Saturday, February 07, 2004

So Friday night, N and I make our way down to The Crane Club, on Amsterdam at 79th. Really. No, we're not clubbing, we're participating in Kol Zimrah, a post-denominational neo-chavura (motto: meanigful prayer through music) - watch me use that jargon. I'm a born-again Jewish intellectual. There's about a hundred people in the basement. Many of them may also be grappling with where they are on the spiritual dimension.

What do New York Jewish women wear? Same as me: black, black and more black. Because you can never look too thin. Especially if you have some curves you're intent on hiding. But this is not a manicure story: I digress in a fashion-oriented way, when really this is about spiritual connection, and music, and a Carlebachy-Debbie Friedman kinda vibe. I like.

Some years ago, I had my first experience of the Noo-York-Jewish-Thang: a friend took me to BJs on a Friday night, and growing up midddle-of-the-road Anglo orthodox, I was bowled over by the hundreds of people, the sound system, the musical instruments, and the fact that everyone went out for Chinese afterwards.

Kol Zimrah has a way-mellow vibe, although there's still something slightly surreal about sitting in the basement of a club on the Upper West Side (had to hold back the urge to order a Manhattan), and N reminds me that they had musical instruments in the Temple, too. Exactly.
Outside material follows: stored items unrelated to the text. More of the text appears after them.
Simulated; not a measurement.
{"formula": "CsBeCl3", "space_group": "C2/m", "property": "phonon spectrum", "method": {"name": "harmonic phonons by finite displacements in r²SCAN+rVV10", "program": "The DFT code for the forces and phonopy 4.13 for the interpolation, with our own scripts for the force constants and sums", "known_error": "In our tests of r²SCAN on insulators without moments, the highest optical frequency at Γ, without any longitudinal shift, was typically 1.3% from the measured one (91 crystals) and the entropy at 298 K 1.2% (62), with nine in ten within about 6 and 4%, but one soft polar mode was 30% too low."}, "notes": ["The force constants are from frozen waves at 6 distinct wavevectors, on a superlattice that is at least 11 Å across.", "The LO–TO splitting is from Born charges and ε∞ found by perturbation theory with r²SCAN.", "The optical frequencies at Γ are without the shift of the longitudinal modes.", "The sums over the modes are given whether or not the crystal survives to each temperature, and leave out anharmonicity and thermal expansion.", "An instability between the calculated wavevectors could be missed, as could a weak one to a uniform strain.", "The Debye temperature is that of a Debye spectrum with the same mean frequency, and can lie far from the usual one, which rests on the sound waves.", "The dispersion's lines are in the reciprocal axes of the conventional cell, and run from Γ up to the wave that doubles the primitive cell. A point with * is interpolated, which is least sure for the lowest branches, and can make a real mode imaginary. At ζ = 0 the longitudinal modes have their shift for that direction.", "Wavevectors q are in the reciprocal axes of the conventional cell.", "The remaining notes are on the crystal's structure and ground state.", "The gap of a halide in r²SCAN+rVV10 is typically 25 to 35% too narrow, by our tests."], "values": {"has_imaginary_modes": false, "highest_frequency_cm-1": 669, "optical_frequencies_at_gamma_cm-1": [39, 51, 57, 68, 77, 80, 81, 84, 85, 95, 116, 139, 153, 158, 165, 178, 209, 210, 236, 299, 313, 349, 518, 524, 607, 612, 624], "highest_longitudinal_frequency_at_gamma_cm-1": 669, "frequencies_at_zone_boundary_cm-1": {"q = (1/2, 1/2, 0)": [29, 30, 39, 49, 53, 65, 68, 72, 79, 80, 82, 90, 94, 122, 137, 151, 158, 169, 182, 208, 209, 237, 299, 312, 349, 516, 558, 607, 626, 626], "q = (0, 0, 1/2)": [33, 35, 43, 48, 58, 67, 68, 72, 72, 78, 80, 90, 95, 101, 137, 147, 161, 166, 177, 210, 211, 238, 299, 314, 348, 512, 533, 604, 620, 645], "q = (1, 0, 1/2)": [35, 42, 48, 51, 53, 56, 72, 74, 81, 82, 88, 93, 93, 112, 139, 144, 162, 167, 178, 210, 210, 241, 297, 311, 348, 517, 525, 614, 617, 634], "q = (1, 0, 0)": [35, 43, 47, 53, 56, 68, 68, 69, 73, 82, 87, 89, 94, 123, 143, 150, 159, 166, 180, 208, 208, 239, 298, 311, 348, 521, 531, 603, 623, 646], "q = (1/2, 1/2, 1/2)": [36, 40, 41, 45, 55, 65, 67, 71, 81, 87, 88, 89, 89, 107, 132, 144, 161, 170, 181, 209, 212, 238, 299, 312, 348, 515, 535, 607, 627, 630]}, "dispersion_cm-1": {"(ζ, 0, 0)": {"ζ = 0": [0, 0, 0, 39, 51, 57, 74, 77, 80, 84, 85, 85, 108, 116, 139, 153, 159, 165, 178, 209, 210, 236, 299, 313, 349, 518, 538, 607, 612, 649], "ζ = 1/2*": [22, 27, 40, 50, 50, 55, 72, 73, 74, 84, 87, 89, 101, 120, 141, 152, 159, 165, 179, 208, 209, 238, 299, 312, 348, 525, 529, 608, 615, 648], "ζ = 1": [35, 43, 47, 53, 56, 68, 68, 69, 73, 82, 87, 89, 94, 123, 143, 150, 159, 166, 180, 208, 208, 239, 298, 311, 348, 521, 531, 603, 623, 646]}, "(0, ζ, 0)": {"ζ = 0": [0, 0, 0, 39, 51, 57, 68, 77, 81, 84, 85, 95, 97, 116, 139, 153, 158, 165, 181, 209, 210, 236, 299, 313, 349, 524, 584, 607, 612, 624], "ζ = 1/2*": [25, 37, 42, 51, 53, 58, 65, 70, 81, 83, 84, 88, 93, 121, 139, 151, 157, 168, 182, 207, 209, 237, 298, 312, 348, 523, 558, 614, 618, 627], "ζ = 1": [35, 43, 47, 53, 56, 68, 68, 69, 73, 82, 87, 89, 94, 123, 143, 150, 159, 166, 180, 208, 208, 239, 298, 311, 348, 521, 531, 603, 623, 646]}, "(0, 0, ζ)": {"ζ = 0": [0, 0, 0, 39, 51, 57, 68, 77, 80, 84, 85, 86, 108, 116, 139, 153, 159, 165, 178, 209, 210, 236, 299, 313, 349, 518, 533, 607, 612, 650], "ζ = 1/4*": [21, 22, 40, 43, 50, 57, 69, 73, 78, 82, 84, 86, 102, 110, 139, 150, 161, 166, 178, 210, 210, 237, 299, 314, 349, 515, 533, 605, 616, 648], "ζ = 1/2": [33, 35, 43, 48, 58, 67, 68, 72, 72, 78, 80, 90, 95, 101, 137, 147, 161, 166, 177, 210, 211, 238, 299, 314, 348, 512, 533, 604, 620, 645]}}, "density_of_states": {"bin_width_cm-1": 40, "percent_of_modes": [6, 23, 16, 9, 8, 10, 0, 7, 3, 0, 0, 0, 2, 5, 0, 9, 1]}, "mean_frequency_cm-1": 209, "mean_frequency_by_element_cm-1": {"Cs": 56, "Be": 498, "Cl": 164}, "debye_temperature_of_the_mean_frequency_K": 402, "widest_gap_cm-1": 163, "branch_groups": [{"branches": 14, "range_cm-1": [0, 123], "kinetic_energy_percent": {"Cl": 55, "Cs": 42}}, {"branches": 5, "range_cm-1": [132, 182], "kinetic_energy_percent": {"Cl": 95}}, {"branches": 2, "range_cm-1": [207, 212], "kinetic_energy_percent": {"Cl": 96}}, {"branches": 1, "range_cm-1": [236, 243], "kinetic_energy_percent": {"Cl": 93}}, {"branches": 1, "range_cm-1": [297, 299], "kinetic_energy_percent": {"Cl": 98}}, {"branches": 1, "range_cm-1": [311, 314], "kinetic_energy_percent": {"Cl": 100}}, {"branches": 1, "range_cm-1": [348, 349], "kinetic_energy_percent": {"Be": 93}}, {"branches": 2, "range_cm-1": [512, 584], "kinetic_energy_percent": {"Be": 87, "Cl": 13}}, {"branches": 3, "range_cm-1": [603, 669], "kinetic_energy_percent": {"Be": 89, "Cl": 11}}], "zero_point_energy_meV_per_atom": 39.0, "vibrational_free_energy_meV_per_atom": {"50 K": 38, "100 K": 32, "200 K": 9, "298 K": -24, "600 K": -164, "1000 K": -409}, "vibrational_entropy_J_per_K_mol_atoms": {"50 K": 6.8, "100 K": 15.4, "200 K": 27.6, "298 K": 36.0, "600 K": 52.3, "1000 K": 64.7}, "isochoric_heat_capacity_J_per_K_mol_atoms": {"50 K": 9.6, "100 K": 15.2, "200 K": 19.9, "298 K": 22.0, "600 K": 24.1, "1000 K": 24.6}, "isochoric_specific_heat_at_298_K_J_per_g_K": 0.444, "mean_on_site_force_constant_N_per_m": {"Cs": 29, "Be": 146, "Cl": 82}, "rms_displacement_along_one_axis_at_298_K_Å": {"Cs": 0.168, "Be": 0.151, "Cl": 0.168}, "rms_displacement_along_one_axis_at_0_K_Å": {"Cs": 0.051, "Be": 0.074, "Cl": 0.066}, "rms_displacement_by_axis_at_298_K_Å": {"Cs": {"a": 0.167, "b": 0.172, "c": 0.163}, "Be": {"a": 0.154, "b": 0.137, "c": 0.16}, "Cl": {"a": 0.173, "b": 0.158, "c": 0.173}}}, "structure": {"cell": {"a": 11.082, "b": 8.97, "c": 5.521, "beta": 89.58}, "sites": [["Cs", "4i", 0.1764, 0, 0.7124], ["Be", "4g", 0, 0.3457, 0], ["Cl", "4i", 0.3976, 0, 0.1962], ["Cl", "8j", 0.1021, 0.2233, 0.2152]], "relaxed_in": "r²SCAN+rVV10", "starting_structure": "a calculated one from the Open Quantum Materials Database"}, "ground_state": {"method": "r²SCAN+rVV10", "program": "dft", "energy_above_hull_meV_per_atom": 0, "magnetic_order": "none"}, "notes_on_the_results": {"notes": ["The zone's boundary is listed only where a wave doubles the cell. The softest mode there has 66% of its kinetic energy on Cs and 33% on Cl.", "The remaining notes are on the crystal's structure and ground state.", "An estimate puts this formula's other structure higher. It rests on a stored DFT result in the DFT code's r²SCAN, shifted by a fit to the scale of the DFT code's r²SCAN+rVV10. Only the shift depends on a structure that a learned potential relaxed."]}, "run_times": {"this_property": ["r²SCAN+rVV10 single point, 19 runs (10 atoms, 48 k-points): 15 to 33 s each on 4 vCPUs (Intel Xeon), summing to 7.5 min.", "r²SCAN+rVV10 single point, 58 runs (20 atoms, 24 k-points): 5 to 21 s each on 16 vCPUs, summing to 12 min.", "r²SCAN DFPT permittivity and Born charges with their ground state (10 atoms, 30 k-points, further k-points of its own for the field's response): 13 s on 16 vCPUs (Intel Xeon).", "phonopy, phonon spectrum and thermal properties from given force constants (10 atoms): 3 s on 4 vCPUs (Intel Xeon).", "phonopy, phonon density of states from given force constants (10 atoms): 2 s on 4 vCPUs (Intel Xeon).", "phonopy, phonon dispersion from given force constants (10 atoms): 2 s on 4 vCPUs (Intel Xeon).", "Together these used 3.6 vCPU-hours."]}}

with a search for lower electronic states (13 atoms): 25 s on 8 vCPUs (AMD EPYC).", "optB88-vdW single point of a molecule in the DFT code, with a search for lower electronic states (13 atoms): 29 s on 8 vCPUs (AMD EPYC).", "HSE06-D3(BJ) single point of a molecule in the DFT code, with a search for lower electronic states (13 atoms): 34 s on 8 vCPUs (AMD EPYC).", "ωB97M-V single point of a molecule in the DFT code, with a search for lower electronic states (13 atoms): 90 s on 8 vCPUs (AMD EPYC).", "rev-vdW-DF2 single points on 7 structures in the DFT code, with a search for lower electronic states, 2 runs (170 to 175 atoms): 542 to 595 s each on 16 vCPUs (AMD EPYC).", "optB88-vdW single points on 7 structures in the DFT code, with a search for lower electronic states, 2 runs (170 to 175 atoms): 501 to 563 s each on 16 vCPUs (AMD EPYC).", "HSE06-D3(BJ) single points on 7 structures in the DFT code, with a search for lower electronic states, 2 runs (170 to 175 atoms): 117 to 134 s each on one H200.", "ωB97M-V single points on 7 structures in the DFT code, with a search for lower electronic states, 2 runs (170 to 175 atoms): 241 to 367 s each on one H200.", "r²SCAN+rVV10 force constants by finite differences in the DFT code, 7 runs (49 to 175 atoms): 273 to 1,460 s each on 16 vCPUs (AMD EPYC).", "ωB97M-V single point, with a search for lower electronic states (121 atoms): 36 s on one H100.", "HSE06-D3(BJ) single point of a molecule in the DFT code, with a search for lower electronic states (44 atoms): 15 s on one H100.", "HSE06-D3(BJ) single point, with a search for lower electronic states (170 atoms): 278 s on 16 vCPUs (AMD EPYC).", "ωB97M-V single point, with a search for lower electronic states (170 atoms): 977 s on 16 vCPUs (AMD EPYC)."]}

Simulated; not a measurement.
{"material": "amorphous Zn₀.₉Ti₀.₁O₁.₁ on monolayer MoS₂", "family": "amorphous insulators on monolayer channels", "design": {"channel": "MoS2", "host": "Zn", "guest": "Ti", "share": 0.1, "nitrogen": 0}, "what": "one periodic stack of amorphous Zn₀.₉Ti₀.₁O₁.₁ and monolayer MoS₂, with two interfaces", "formula": "Mo12Ti7Zn63H8O81S24", "method": "A stack is periodic, with one perfect trigonal prismatic sheet of 12 formula units between the two faces of a film of the insulator. The film was melted and quenched alone by the learned potential PET-MAD, with every mass set to 25 u, and four hydrogens on each face, which extra anions balance (two H₂O in an oxide). Restraints kept it within 21 Å, the anions apart, and each hydrogen on an anion near its face. That potential, with D3's dispersion, laid the sheet on the film and set the stack's height. Then r²SCAN+rVV10 relaxed its atoms for up to about eight steps at Γ, and r²SCAN at one other k-point lined up the sheet and the film's middle by the potentials at their atoms. The insulator's edges are medians over 6 cells of the glass alone, which PET-MAD quenched and r²SCAN relaxed. They are from PBE0 with 1/ε∞ of exact exchange, in one snapshot of PET-MAD's zero-point and 300 K vibrations. The sheet is cut from the 2H crystal, as r²SCAN+rVV10 relaxes that. Its edges are the free sheet's in HSE06, each moved as spin–orbit coupling moves r²SCAN's. The code is our DFT code, but for the crystal, the spin–orbit shifts and the glass's ε∞, which are VASP's.", "check_against_measurements": {"summary": "This method failed its check, against 20 barriers for holes by photoemission on MoS₂ and WS₂ of one or more layers.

After lots of humming swaying, and me wishing I could sing, we made our way down the the JCC for the Tubishvat Seder. Now the irony of having an $x million dollar building three blocks away that doesn't allow "prayer groups" or whatever language they use, was not lost on me. This isn't a problem we have - yet - in the UK, because Anglo-Jewish life officially evolves around the synagogue you don't go to. But I can see why the existing synagogues could be worried that this shiny new toy (it's be open less than two years) would take people away from traditional synagogue buildings.

And it has a gym, the JCC, which obviously I didn't visit on shabbes, but it got me thinking. I've often thought a shul is very like a gym: you pay a lot of money, you don't go often enough, you feel guilty, and when you're there, you spend time chatting not doing what you came for. Why not combine the two? Looks like the JCC of Manhattan already thought of that.

There's a lot more to say. But I'm thinking of getting a workout, and then I'm meeting J and O on the Lower East side. Tough life, eh?